:: Exercise objective ::
Return all lines in the data where the string "MACE" can be found.
[Data provided — start]
La4Fe2Zn2BC (I4/mmm)

La4Fe2Zn2BC was derived from La2NiZnC (P4/mmm) by replacing 50% of the C by B in an ordered pattern, then replacing Ni by Fe.

We optimised the atoms and lattice with plane-wave PBEsol in our DFT code, keeping the symmetry. For comparison we relaxed it with the machine-learned potential MACE-MPA-0 and r2SCAN (our DFT code).

Computing times, on virtual CPUs of a shared AMD EPYC server
Method | k-points | One run
PBEsol (our DFT code) | 7×7×7 | 1.9 min on 1 CPU
r2SCAN (our DFT code) | 7×7×7 | 2 min on 1 CPU
MACE-MPA-0 | n/a | under 1 s on 1 CPU
PBEsol+DMFT (w2dynamics) | 6×6×6 | not given
One run is the wall time to compute the 10-atom cell from scratch, at fixed geometry with those k-points, plus any analysis of its bands, orbitals and charges, which differs between methods. DMFT's k-points and times are for primitive cells, which can have fewer atoms, and one run covers its bands and all the iterations of its loop.

A machine-learned potential finds that this structure, once disturbed, distorts and gains at least 22 meV per atom. The formation energy's elemental references include diamond-cubic C. The density of states is a broadened average over interpolated bands, and can be 20% or more from the value at the Fermi level itself. Bulk La4Fe2Zn2BC was computed with parallel spins. At its relaxed geometry under PBEsol, one antiparallel start ends within 15 meV per magnetic atom, so the true order is left open.

{"space_group": "I4/mmm (No. 139)", "abc_angstrom": [7.468, 7.468, 7.473], "angles": [90, 90, 90], "sites": [["B", "2a", 0, 0, 0], ["C", "2b", 0, 0, 0.5], ["Fe", "4e", 0, 0, 0.2566], ["Zn", "4d", 0, 0.5, 0.25], ["La", "8h", 0.253, 0.253, 0]]}

Formation energy (eV/atom): PBEsol gives −0.070, MACE-MPA-0 gives −0.158
Spin moment per atom (μB): PBEsol gives 0.06, r2SCAN gives 0.36
Volume per atom (Å³): PBEsol gives 20.84, MACE-MPA-0 gives 21.30
Density of states at E_F (states/eV per atom): PBEsol gives 0.89, r2SCAN gives 0.72

It has no band gap in PBEsol, and the states at the Fermi level are mainly Fe d and La d. PBEsol in the program GPAW has no result, as it didn't converge within the allowed steps. Dynamical mean-field theory (PBEsol+DMFT in w2dynamics; U = 6.6 eV and J = 0.82 eV on Fe d; no 4f states) describes the paramagnet at 600 K. Such results depend on U and J. The paramagnet is a Fermi liquid. It has a mass enhancement of 1.5 and unscreened d moments of up to 0.8 μB.

At 0 K, PBEsol finds it unstable, with imaginary vibration at the zone centre (down to 76i cm⁻¹).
[Data provided — finish]
:: Result ::
We optimised the atoms and lattice with plane-wave PBEsol in our DFT code, keeping the symmetry. For comparison we relaxed it with the machine-learned potential MACE-MPA-0 and r2SCAN (our DFT code).
MACE-MPA-0 | n/a | under 1 s on 1 CPU
Formation energy (eV/atom): PBEsol gives −0.070, MACE-MPA-0 gives −0.158
Volume per atom (Å³): PBEsol gives 20.84, MACE-MPA-0 gives 21.30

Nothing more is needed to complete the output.